Frank, the Omega with the 11 inch dd does like rusty bottle caps. I have got into an area that people must have had a beer party. First thing I noticed was the numbers. Seemed that rusty caps would be at 86-87 and less than three inches in pinpoint. With any other coins at the three inch depth, a zinc is 78, a copper memorial is 82 and a clad dime is 84. The Omega locks hard on shallow coins with the numbers and if the numbers differ from these numbers, it is 9 times out of ten a rusty bottle cap. It is hard not to dig a high tone or number in the 80's, but I have found shallow 86 or 87 numbers are bottle caps. It is not much to go on, but after digging a hundred 87 numbers, I have found all but a couple to be caps. Good luck and I hope this helps. R.L.
 
I think the concentric coils tend to ID bottle caps better than DD coils.
I hunt mostly older sites so i can live with a cap or two.
 
Here's a few tips and tricks I saved off from another discussion concerning those pesky steel bottle caps (ultimately I think the best solution is to use the 10" elliptical or 8" round concentric coils):

Txquest posted this tip for steel bottle caps:

When I get a dime-quarter signal, I will re-sweep using only the tip of my coil, if the target still registers dime-quarter, I dig, if the VDI falls into the 60's, it is probably one of those pesky caps. This is still a study in progress as I am a new owner with the Omega. Hope this helps.

Jackpine Savage followed up with this:

While not fool proof your method of ID'ing bottlecaps works for me as well.
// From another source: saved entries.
Relaxed structures: La2NiGaO6

In La2NiGaO6, the spins of the Ni atoms were started parallel, alternating in sign from one plane of Ni to the next, or absent. Indices refer to the conventional cell of the ordered crystal (C2/m). The atoms, the lattice and the sizes of the moments relaxed in each state.

La2NiGaO6 (C2/m), spins ferromagnetic, relaxed in PBEsol (VASP):
{"group": "C2/m", "cell": {"a": 9.408, "b": 5.379, "c": 5.481, "beta": 124.66}, "sites": [["Ga", "2d", 0, 0.5, 0.5], ["La", "4i", 0.2476, 0.5, 0.2419], ["Ni", "2a", 0, 0, 0], ["O", "4i", 0.2469, 0.5, 0.677], ["O", "8j", 0.0396, 0.2474, 0.795]]}

La2NiGaO6 (C2/m), spins alternating (001) planes, relaxed in r2SCAN (VASP):
{"group": "C2/m", "cell": {"a": 9.487, "b": 5.392, "c": 5.476, "beta": 123.75}, "sites": [["Ga", "2d", 0, 0.5, 0.5], ["La", "4i", 0.2468, 0.5, 0.2404], ["Ni", "2a", 0, 0, 0], ["O", "4i", 0.2405, 0.5, 0.6705], ["O", "8j", 0.04, 0.2457, 0.7972]]}

La2NiGaO6 (C2/m), spins alternating (001) planes, relaxed in PBEsol (VASP):
{"group": "C2/m", "cell": {"a": 9.414, "b": 5.364, "c": 5.466, "beta": 123.96}, "sites": [["Ga", "2d", 0, 0.5, 0.5], ["La", "4i", 0.2465, 0.5, 0.2397], ["Ni", "2a", 0, 0, 0], ["O", "4i", 0.2429, 0.5, 0.6718], ["O", "8j", 0.0411, 0.246, 0.7985]]}

La2NiGaO6 (C2/m), spins alternating (010) planes, relaxed in r2SCAN (VASP):
{"group": "C2/m", "cell": {"a": 9.491, "b": 5.392, "c": 5.475, "beta": 123.68}, "sites": [["Ga", "2d", 0, 0.5, 0.5], ["La", "4i", 0.2468, 0.5, 0.2402], ["Ni", "2a", 0, 0, 0], ["O", "4i", 0.24, 0.5, 0.6693], ["O", "8j", 0.0404, 0.2455, 0.7978]]}

La2NiGaO6 (C2/m), spins alternating (010) planes, relaxed in PBEsol (VASP):
{"group": "C2/m", "cell": {"a": 9.419, "b": 5.36, "c": 5.464, "beta": 123.8}, "sites": [["Ga", "2d", 0, 0.5, 0.5], ["La", "4i", 0.2463, 0.5, 0.2392], ["Ni", "2a", 0, 0, 0], ["O", "4i", 0.2419, 0.5, 0.6703], ["O", "8j", 0.0416, 0.2456, 0.7995]]}

La2NiGaO6 (started in C2/m), spins alternating (110) planes, relaxed in r2SCAN (VASP):
{"group": "P-1", "cell": {"a": 5.392, "b": 5.456, "c": 5.476, "alpha": 61.12, "beta": 89.99, "gamma": 60.39}, "sites": [["Ga", "1f", 0.5, 0, 0.5], ["La", "2i", 0.2531, 0.4936, 0.7597], ["Ni", "1a", 0, 0, 0], ["O", "2i", 0.2057, 0.0797, 0.203], ["O", "2i", 0.2592, 0.4807, 0.3298], ["O", "2i", 0.2857, 0.9197, 0.7975]]}

La2NiGaO6 (started in C2/m), spins alternating (110) planes, relaxed in PBEsol (VASP):
{"group": "P-1", "cell": {"a": 5.364, "b": 5.415, "c": 5.464, "alpha": 119.01, "beta": 90.05, "gamma": 119.58}, "sites": [["Ga", "1f", 0.5, 0, 0.5], ["La", "2i", 0.2534, 0.5068, 0.7603], ["Ni", "1a", 0, 0, 0], ["O", "2i", 0.203, 0.9168, 0.2021], ["O", "2i", 0.2582, 0.5148, 0.3283], ["O", "2i", 0.2877, 0.0813, 0.7992]]}

La2NiGaO6 (C2/m), no spin, relaxed in r2SCAN (VASP):
{"group": "C2/m", "cell": {"a": 9.45, "b": 5.438, "c": 5.508, "beta": 125.53}, "sites": [["Ga", "2d", 0, 0.5, 0.5], ["La", "4i", 0.2493, 0.5, 0.2456], ["Ni", "2a", 0, 0, 0], ["O", "4i", 0.2475, 0, 0.3099], ["O", "8j", 0.0336, 0.2486, 0.786]]}

La2NiGaO6 (C2/m), no spin, relaxed in PBEsol (VASP):
{"group": "C2/m", "cell": {"a": 9.401, "b": 5.402, "c": 5.494, "beta": 125.57}, "sites": [["Ga", "2d", 0, 0.5, 0.5], ["La", "4i", 0.249, 0.5, 0.245], ["Ni", "2a", 0, 0, 0], ["O", "4i", 0.247, 0, 0.312], ["O", "8j", 0.0352, 0.2483, 0.7882]]}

To take it a bit further, on shallower relatively loud hits, sweeping the tip of the coil an inch or so off the bottlecap should give an iron reading while coins will still read as non-ferrous albeit a much lower reading.
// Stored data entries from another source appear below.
Relaxed structures from a DFT study of these cases:
- a single Cu adatom on bare Ge(100), with buckled dimers (p(2×2))
- a 2-atom Cu cluster on bare Ge(100), with buckled dimers (p(2×2))
- a 3-atom Cu cluster on bare Ge(100), with buckled dimers (p(2×2))
- a 4-atom Cu cluster on bare Ge(100), with buckled dimers (p(2×2))
- a 5-atom Cu cluster on bare Ge(100), with buckled dimers (p(2×2))
- a 6-atom Cu cluster on bare Ge(100), with buckled dimers (p(2×2))

They can include metastable forms and reference structures, such as a clean host or a free molecule. Learned potentials proposed many of the starting structures, and made any amorphous part.

A slab (Cu5Ge56H16), relaxed in PBEsol with the first 32 atoms held:
77
Lattice="11.3135 0 0 0 11.3135 0 0 0 28.2" pbc="T T F"
H 3.683 0.842 2.007
H 9.322 0.855 2
H 4.815 1.974 2.007
H 10.459 1.992 2
H 0.855 3.665 2
H 6.499 3.683 2.007
H 1.992 4.802 2
H 7.63 4.815 2.007
H 3.665 6.512 2
H 9.34 6.499 2.007
H 4.802 7.648 2
H 10.472 7.63 2.007
H 0.842 9.34 2.007
H 6.512 9.322 2
H 1.974 10.472 2.007
H 7.648 10.459 2
Ge 2.828 0 2.938
Ge 8.485 0 2.938
Ge 0 2.828 2.938
Ge 5.657 2.828 2.938
Ge 2.828 5.657 2.938
Ge 8.485 5.657 2.938
Ge 0 8.485 2.938
Ge 5.657 8.485 2.938
Ge 1.414 1.414 4.352
Ge 7.071 1.414 4.352
Ge 4.243 4.242 4.352
Ge 9.899 4.242 4.352
Ge 1.414 7.071 4.352
Ge 7.071 7.071 4.352
Ge 4.243 9.899 4.352
Ge 9.899 9.899 4.352
Ge 11.286 0.025 5.787
Ge 2.818 2.826 5.753
Ge 8.52 2.796 5.777
Ge 11.307 5.649 5.753
Ge 5.672 5.66 5.78
Ge 2.839 8.495 5.769
Ge 8.457 8.508 5.765
Ge 5.68 11.285 5.758
Ge 4.232 1.368 7.106
Ge 7.122 4.248 7.141
Ge 9.889 7.082 7.115
Ge 1.427 9.929 7.147
Ge 1.335 4.171 7.18
Ge 4.29 7.129 7.224
Ge 9.851 1.374 7.308
Ge 7.122 9.96 7.261
Ge 5.721 2.754 8.44
Ge 2.793 5.599 8.547
Ge 11.252 8.555 8.478
Ge 2.827 0.02 8.572
Ge 8.489 5.69 8.563
Ge 11.299 2.756 8.762
Ge 5.793 8.582 8.827
Ge 8.516 11.265 8.908
Cu 3.524 7.85 9.585
Ge 4.258 4.114 9.792
Ge 1.21 7.006 9.829
Ge 9.903 4.329 10.111
Ge 1.388 1.25 10.162
Ge 6.785 1.339 10.194
Ge 7.361 7.181 10.172
Ge 4.299 10.158 10.161
Ge 10.048 9.733 10.263
Ge 7.637 3.582 10.951
Ge 5.878 5.426 11.226
Ge 3.164 2.532 11.414
Ge 10.971 6.04 11.628
Ge 2.433 8.823 11.571
Ge 0.545 10.753 11.785
Ge 5.004 0.632 11.936
Ge 9.086 7.972 11.886
Cu 1.406 4.222 11.98
Cu 4.237 7.122 11.966
Cu 3.745 4.763 12.195
Cu 1.938 6.546 12.2

A slab (Cu5Ge56H16), relaxed in rev-vdW-DF2 with the first 32 atoms held:
77
Lattice="11.3135 0 0 0 11.3135 0 0 0 28.2" pbc="T T F"
H 3.683 0.842 2.007
H 9.322 0.855 2
H 4.815 1.974 2.007
H 10.459 1.992 2
H 0.855 3.665 2
H 6.499 3.683 2.007
H 1.992 4.802 2
H 7.63 4.815 2.007
H 3.665 6.512 2
H 9.34 6.499 2.007
H 4.802 7.648 2
H 10.472 7.63 2.007
H 0.842 9.34 2.007
H 6.512 9.322 2
H 1.974 10.472 2.007
H 7.648 10.459 2
Ge 2.828 0 2.938
Ge 8.485 0 2.938
Ge 0 2.828 2.938
Ge 5.657 2.828 2.938
Ge 2.828 5.657 2.938
Ge 8.485 5.657 2.938
Ge 0 8.485 2.938
Ge 5.657 8.485 2.938
Ge 1.414 1.414 4.352
Ge 7.071 1.414 4.352
Ge 4.243 4.242 4.352
Ge 9.899 4.242 4.352
Ge 1.414 7.071 4.352
Ge 7.071 7.071 4.352
Ge 4.243 9.899 4.352
Ge 9.899 9.899 4.352
Ge 11.289 0.022 5.819
Ge 2.818 2.83 5.784
Ge 8.514 2.802 5.808
Ge 5.668 5.659 5.814
Ge 11.305 5.653 5.783
Ge 2.838 8.495 5.803
Ge 8.455 8.51 5.792
Ge 5.673 11.293 5.789
Ge 4.232 1.38 7.172
Ge 1.337 4.179 7.238
Ge 7.121 4.253 7.211
Ge 9.892 7.094 7.17
Ge 1.428 9.929 7.214
Ge 4.281 7.125 7.294
Ge 7.118 9.964 7.31
Ge 9.85 1.38 7.357
Ge 5.713 2.766 8.548
Ge 8.494 5.71 8.644
Ge 11.243 8.563 8.578
Ge 2.817 0.037 8.662
Ge 2.78 5.601 8.658
Ge 11.296 2.767 8.844
Ge 5.781 8.579 8.892
Ge 8.511 11.273 8.985
Cu 3.477 7.88 9.738
Ge 4.244 4.12 9.941
Ge 1.17 6.994 9.975
Ge 9.887 4.334 10.219
Ge 1.373 1.262 10.285
Ge 6.784 1.326 10.317
Ge 7.357 7.202 10.277
Ge 4.311 10.182 10.262
Ge 10.028 9.749 10.378
Ge 7.633 3.572 11.129
Ge 5.864 5.449 11.391
Ge 3.163 2.531 11.589
Ge 2.393 8.868 11.734
Ge 10.924 6.037 11.808
Ge 0.483 10.812 11.962
Ge 5.03 0.59 12.114
Ge 9.025 8.026 12.065
Cu 1.387 4.216 12.228
Cu 4.22 7.172 12.182
Cu 1.898 6.575 12.422
Cu 3.748 4.775 12.456

A slab (Cu6Ge56H16), relaxed in r2SCAN+rVV10 with the first 32 atoms held:
78
Lattice="11.3135 0 0 0 11.3135 0 0 0 28.2" pbc="T T F"
H 3.683 0.842 2.007
H 9.322 0.855 2
H 4.815 1.974 2.007
H 10.459 1.992 2
H 0.855 3.665 2
H 6.499 3.683 2.007
H 1.992 4.802 2
H 7.63 4.815 2.007
H 3.665 6.512 2
H 9.34 6.499 2.007
H 4.802 7.648 2
H 10.472 7.63 2.007
H 0.842 9.34 2.007
H 6.512 9.322 2
H 1.974 10.472 2.007
H 7.648 10.459 2
Ge 2.828 0 2.938
Ge 8.485 0 2.938
Ge 0 2.828 2.938
Ge 5.657 2.828 2.938
Ge 2.828 5.657 2.938
Ge 8.485 5.657 2.938
Ge 0 8.485 2.938
Ge 5.657 8.485 2.938
Ge 1.414 1.414 4.352
Ge 7.071 1.414 4.352
Ge 4.243 4.242 4.352
Ge 9.899 4.242 4.352
Ge 1.414 7.071 4.352
Ge 7.071 7.071 4.352
Ge 4.243 9.899 4.352
Ge 9.899 9.899 4.352
Ge 2.82 2.842 5.739
Ge 8.478 2.821 5.767
Ge 0.002 5.665 5.765
Ge 5.625 5.702 5.763
Ge 2.852 8.459 5.795
Ge 8.475 8.49 5.763
Ge 0.007 11.292 5.771
Ge 5.674 11.301 5.763
Ge 4.212 1.396 7.095
Ge 7.039 4.264 7.094
Ge 9.92 7.114 7.149
Ge 9.875 1.366 7.204
Ge 1.492 4.315 7.181
Ge 7.017 9.825 7.224
Ge 1.414 9.863 7.171
Ge 4.285 7.103 7.306
Ge 0.075 2.853 8.525
Ge 5.6 2.869 8.451
Ge 8.447 5.671 8.477
Ge 2.914 11.232 8.51
Ge 11.311 8.482 8.619
Ge 8.363 11.202 8.721
Ge 2.842 5.726 8.751
Ge 5.661 8.511 8.872
Cu 10.563 0.631 9.582
Ge 9.988 4.36 9.811
Ge 1.58 1.4 9.863
Ge 6.787 1.354 9.915
Ge 4.228 4.157 10.092
Ge 7.327 7.11 10.182
Ge 1.466 7.234 10.168
Ge 9.8 9.652 10.181
Ge 4.106 9.975 10.255
Ge 6.418 4.948 10.931
Ge 8.216 3.09 11.164
Ge 11.017 5.948 11.412
Ge 3.154 2.44 11.542
Ge 0.348 10.983 11.535
Ge 5.104 0.548 11.672
Ge 2.316 9.017 11.785
Ge 9.079 7.863 11.885
Cu 9.813 1.314 12.097
Cu 1.4 4.229 12.102
Cu 0.862 1.909 12.235
Cu 10.369 3.691 12.182
Cu 7.228 1.315 12.373

A slab (Cu6Ge56H16), relaxed in r2SCAN+rVV10 with the first 32 atoms held:
78
Lattice="11.3135 0 0 0 11.3135 0 0 0 28.2" pbc="T T F"
H 3.683 0.842 2.007
H 9.322 0.855 2
H 4.815 1.974 2.007
H 10.459 1.992 2
H 0.855 3.665 2
H 6.499 3.683 2.007
H 1.992 4.802 2
H 7.63 4.815 2.007
H 3.665 6.512 2
H 9.34 6.499 2.007
H 4.802 7.648 2
H 10.472 7.63 2.007
H 0.842 9.34 2.007
H 6.512 9.322 2
H 1.974 10.472 2.007
H 7.648 10.459 2
Ge 2.828 0 2.938
Ge 8.485 0 2.938
Ge 0 2.828 2.938
Ge 5.657 2.828 2.938
Ge 2.828 5.657 2.938
Ge 8.485 5.657 2.938
Ge 0 8.485 2.938
Ge 5.657 8.485 2.938
Ge 1.414 1.414 4.352
Ge 7.071 1.414 4.352
Ge 4.243 4.242 4.352
Ge 9.899 4.242 4.352
Ge 1.414 7.071 4.352
Ge 7.071 7.071 4.352
Ge 4.243 9.899 4.352
Ge 9.899 9.899 4.352
Ge 11.293 0.017 5.753
Ge 2.82 2.843 5.756
Ge 8.505 2.805 5.753
Ge 0.011 5.651 5.755
Ge 5.636 5.681 5.759
Ge 2.856 8.461 5.759
Ge 8.451 8.513 5.769
Ge 5.681 11.283 5.769
Ge 4.261 1.41 7.107
Ge 7.071 4.241 7.088
Ge 9.892 7.092 7.106
Ge 1.417 9.899 7.088
Ge 9.87 1.382 7.231
Ge 1.434 4.265 7.201
Ge 4.274 7.099 7.256
Ge 7.035 9.867 7.29
Ge 5.673 2.827 8.492
Ge 8.456 5.691 8.471
Ge 0 8.501 8.49
Ge 2.864 11.284 8.473
Ge 0 2.829 8.58
Ge 2.855 5.684 8.654
Ge 8.448 11.277 8.726
Ge 5.649 8.478 8.837
Ge 1.421 1.315 9.865
Ge 9.798 4.247 9.865
Ge 4.456 4.335 9.969
Ge 1.508 7.286 9.97
Ge 7.073 1.528 10.099
Ge 10.014 9.903 10.097
Ge 7.087 6.866 10.189
Ge 4.038 9.915 10.192
Ge 4.885 0.784 11.019
Ge 9.272 7.713 11.015
Ge 3.099 2.663 11.259
Ge 11.149 5.926 11.258
Ge 8.196 3.207 11.537
Ge 0.378 11.027 11.535
Ge 6.22 5.107 11.771
Ge 2.276 9.049 11.773
Cu 9.94 1.456 12.162
Cu 0.943 2.035 12.186
Cu 10.521 3.771 12.185
Cu 3.873 4.997 12.258
Cu 2.17 6.701 12.258
Cu 1.557 4.385 12.394

A slab (Cu6Ge56H16), relaxed in r2SCAN+rVV10 with the first 32 atoms held:
78
Lattice="11.3135 0 0 0 11.3135 0 0 0 28.2" pbc="T T F"
H 3.683 0.842 2.007
H 9.322 0.855 2
H 4.815 1.974 2.007
H 10.459 1.992 2
H 0.855 3.665 2
H 6.499 3.683 2.007
H 1.992 4.802 2
H 7.63 4.815 2.007
H 3.665 6.512 2
H 9.34 6.499 2.007
H 4.802 7.648 2
H 10.472 7.63 2.007
H 0.842 9.34 2.007
H 6.512 9.322 2
H 1.974 10.472 2.007
H 7.648 10.459 2
Ge 2.828 0 2.938
Ge 8.485 0 2.938
Ge 0 2.828 2.938
Ge 5.657 2.828 2.938
Ge 2.828 5.657 2.938
Ge 8.485 5.657 2.938
Ge 0 8.485 2.938
Ge 5.657 8.485 2.938
Ge 1.414 1.414 4.352
Ge 7.071 1.414 4.352
Ge 4.243 4.242 4.352
Ge 9.899 4.242 4.352
Ge 1.414 7.071 4.352
Ge 7.071 7.071 4.352
Ge 4.243 9.899 4.352
Ge 9.899 9.899 4.352
Ge 8.448 8.502 5.747
Ge 11.301 0.017 5.76
Ge 2.833 2.817 5.761
Ge 8.508 2.803 5.761
Ge 5.658 5.668 5.752
Ge 11.312 5.658 5.755
Ge 2.829 8.502 5.762
Ge 5.687 11.281 5.78
Ge 4.244 1.376 7.145
Ge 7.105 4.264 7.109
Ge 9.878 7.086 7.086
Ge 1.428 9.942 7.137
Ge 9.828 1.335 7.243
Ge 1.375 4.192 7.188
Ge 4.308 7.136 7.194
Ge 7.117 9.912 7.278
Ge 11.154 8.646 8.416
Ge 5.724 2.805 8.462
Ge 8.475 5.707 8.504
Ge 2.805 0.033 8.59
Ge 2.806 5.746 8.58
Ge 11.216 2.745 8.69
Ge 5.681 8.576 8.804
Ge 8.5 11.26 8.845
Cu 2.053 3.594 9.653
Ge 1.127 7.105 9.736
Cu 5.025 6.393 9.797
Ge 4.387 4.101 10.015
Ge 9.861 4.313 10.023
Ge 6.834 1.338 10.144
Ge 1.374 1.281 10.15
Ge 7.378 7.129 10.17
Ge 10.005 9.809 10.235
Ge 4.206 10.065 10.203
Ge 7.736 3.475 10.899
Ge 2.033 9.067 11.078
Ge 10.954 6.023 11.448
Cu 3.983 7.815 11.575
Ge 3.144 2.618 11.683
Ge 5.043 0.592 11.798
Ge 6.269 5.391 11.755
Ge 9.089 8.017 11.838
Ge 0.376 10.925 11.787
Cu 3.888 5.402 12.038
Cu 1.557 4.435 12.05
Cu 1.878 6.789 12.06

A slab (Cu6Ge56H16), relaxed in PBEsol with the first 32 atoms held:
78
Lattice="11.3135 0 0 0 11.3135 0 0 0 28.2" pbc="T T F"
H 3.683 0.842 2.007
H 9.322 0.855 2
H 4.815 1.974 2.007
H 10.459 1.992 2
H 0.855 3.665 2
H 6.499 3.683 2.007
H 1.992 4.802 2
H 7.63 4.815 2.007
H 3.665 6.512 2
H 9.34 6.499 2.007
H 4.802 7.648 2
H 10.472 7.63 2.007
H 0.842 9.34 2.007
H 6.512 9.322 2
H 1.974 10.472 2.007
H 7.648 10.459 2
Ge 2.828 0 2.938
Ge 8.485 0 2.938
Ge 0 2.828 2.938
Ge 5.657 2.828 2.938
Ge 2.828 5.657 2.938
Ge 8.485 5.657 2.938
Ge 0 8.485 2.938
Ge 5.657 8.485 2.938
Ge 1.414 1.414 4.352
Ge 7.071 1.414 4.352
Ge 4.243 4.242 4.352
Ge 9.899 4.242 4.352
Ge 1.414 7.071 4.352
Ge 7.071 7.071 4.352
Ge 4.243 9.899 4.352
Ge 9.899 9.899 4.352
Ge 11.291 0.017 5.755
Ge 2.82 2.843 5.762
Ge 8.506 2.801 5.756
Ge 0.009 5.653 5.763
Ge 5.64 5.673 5.768
Ge 2.851 8.462 5.767
Ge 8.451 8.515 5.775
Ge 5.684 11.283 5.773
Ge 4.255 1.401 7.119
Ge 7.069 4.222 7.108
Ge 9.88 7.085 7.124
Ge 1.398 9.89 7.102
Ge 9.871 1.381 7.237
Ge 1.434 4.266 7.21
Ge 4.278 7.101 7.259
Ge 7.032 9.864 7.301
Ge 5.67 2.802 8.53
Ge 8.437 5.691 8.494
Ge 11.289 8.501 8.527
Ge 2.862 11.266 8.484
Ge 0 2.825 8.59
Ge 2.859 5.687 8.666
Ge 8.45 11.279 8.735
Ge 5.646 8.475 8.846
Ge 1.438 1.327 9.879
Ge 9.82 4.266 9.879
Ge 4.488 4.373 9.985
Ge 1.547 7.322 9.981
Ge 7.118 1.538 10.146
Ge 10.015 9.935 10.144
Ge 7.085 6.874 10.212
Ge 4.047 9.921 10.204
Ge 4.892 0.817 11.008
Ge 9.299 7.712 11.003
Ge 3.109 2.694 11.277
Ge 11.191 5.936 11.271
Ge 8.221 3.237 11.579
Ge 0.405 11.045 11.571
Ge 6.226 5.118 11.819
Ge 2.29 9.061 11.812
Cu 9.951 1.46 12.129
Cu 0.957 2.046 12.195
Cu 10.533 3.782 12.194
Cu 3.874 4.995 12.267
Cu 2.177 6.704 12.262
Cu 1.56 4.392 12.417

A slab (Cu6Ge56H16), relaxed in rev-vdW-DF2 with the first 32 atoms held:
78
Lattice="11.3135 0 0 0 11.3135 0 0 0 28.2" pbc="T T F"
H 3.683 0.842 2.007
H 9.322 0.855 2
H 4.815 1.974 2.007
H 10.459 1.992 2
H 0.855 3.665 2
H 6.499 3.683 2.007
H 1.992 4.802 2
H 7.63 4.815 2.007
H 3.665 6.512 2
H 9.34 6.499 2.007
H 4.802 7.648 2
H 10.472 7.63 2.007
H 0.842 9.34 2.007
H 6.512 9.322 2
H 1.974 10.472 2.007
H 7.648 10.459 2
Ge 2.828 0 2.938
Ge 8.485 0 2.938
Ge 0 2.828 2.938
Ge 5.657 2.828 2.938
Ge 2.828 5.657 2.938
Ge 8.485 5.657 2.938
Ge 0 8.485 2.938
Ge 5.657 8.485 2.938
Ge 1.414 1.414 4.352
Ge 7.071 1.414 4.352
Ge 4.243 4.242 4.352
Ge 9.899 4.242 4.352
Ge 1.414 7.071 4.352
Ge 7.071 7.071 4.352
Ge 4.243 9.899 4.352
Ge 9.899 9.899 4.352
Ge 11.295 0.015 5.785
Ge 2.82 2.844 5.797
Ge 8.506 2.805 5.785
Ge 0.014 5.651 5.797
Ge 5.638 5.675 5.795
Ge 2.851 8.463 5.796
Ge 8.457 8.51 5.804
Ge 5.68 11.287 5.802
Ge 4.264 1.411 7.187
Ge 7.075 4.236 7.162
Ge 9.895 7.093 7.189
Ge 1.409 9.896 7.165
Ge 9.881 1.391 7.286
Ge 1.44 4.27 7.282
Ge 4.272 7.097 7.314
Ge 7.037 9.867 7.343
Ge 5.678 2.826 8.616
Ge 8.453 5.69 8.584
Ge 0.001 8.498 8.623
Ge 2.865 11.279 8.581
Ge 0.001 2.827 8.685
Ge 2.866 5.688 8.777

Those deeper softer hitting bottlecaps are still dug :rant: but using this method saves a lot of time on the vast majority I run into.


Then Dave Johnson (designer of the Omega) chimed in with this:

Steel bottlecap trick that actually works
Posted by: Dave J. [ Send a Message ]
Date: August 07, 2010 05:42PM
Registered: 3 years ago
Posts: 85
Most of our recent mid and upper range Teknetics and Fisher metal detectors use a signal processing algorithm which is very good in many ways, but does "like bottlecaps" a little more than some other ID algorithms. Not that the steel bottlecap problem is unique to our machines, most modern VLF machines exhibit it to some degree esp. when using a DD searchcoil.

My personal steel bottlecap trick is to turn the searchcoil into the vertical plane and sweep all the way across the target. A coin will usually give a double hit and will usually ID both hits in the range which is normal for that type of target. In other words it will usually more or less agree with the ID you got will sweeping over the target in the normal manner.

Trash of irregular shape will tend to depart more from the ID you got in the normal sweep. Steel bottlecaps will usually ID down into the iron range when you do this.

This technique works better with smaller searchcoils than with larger ones.

I haven't tried it on machines of other manufacturers but I would guess it will work with most of them also.

--Dave J.
FTP-Fisher


One thing that's interesting is that on the T2 there's a bottle cap program that works very well with the 11" DD. On the F75 there's also a bottle cap program, unfortunately it doesn't work well at all with the 11" DD. It would be great to see the program they implemented on the T2 carried over to the other FT products.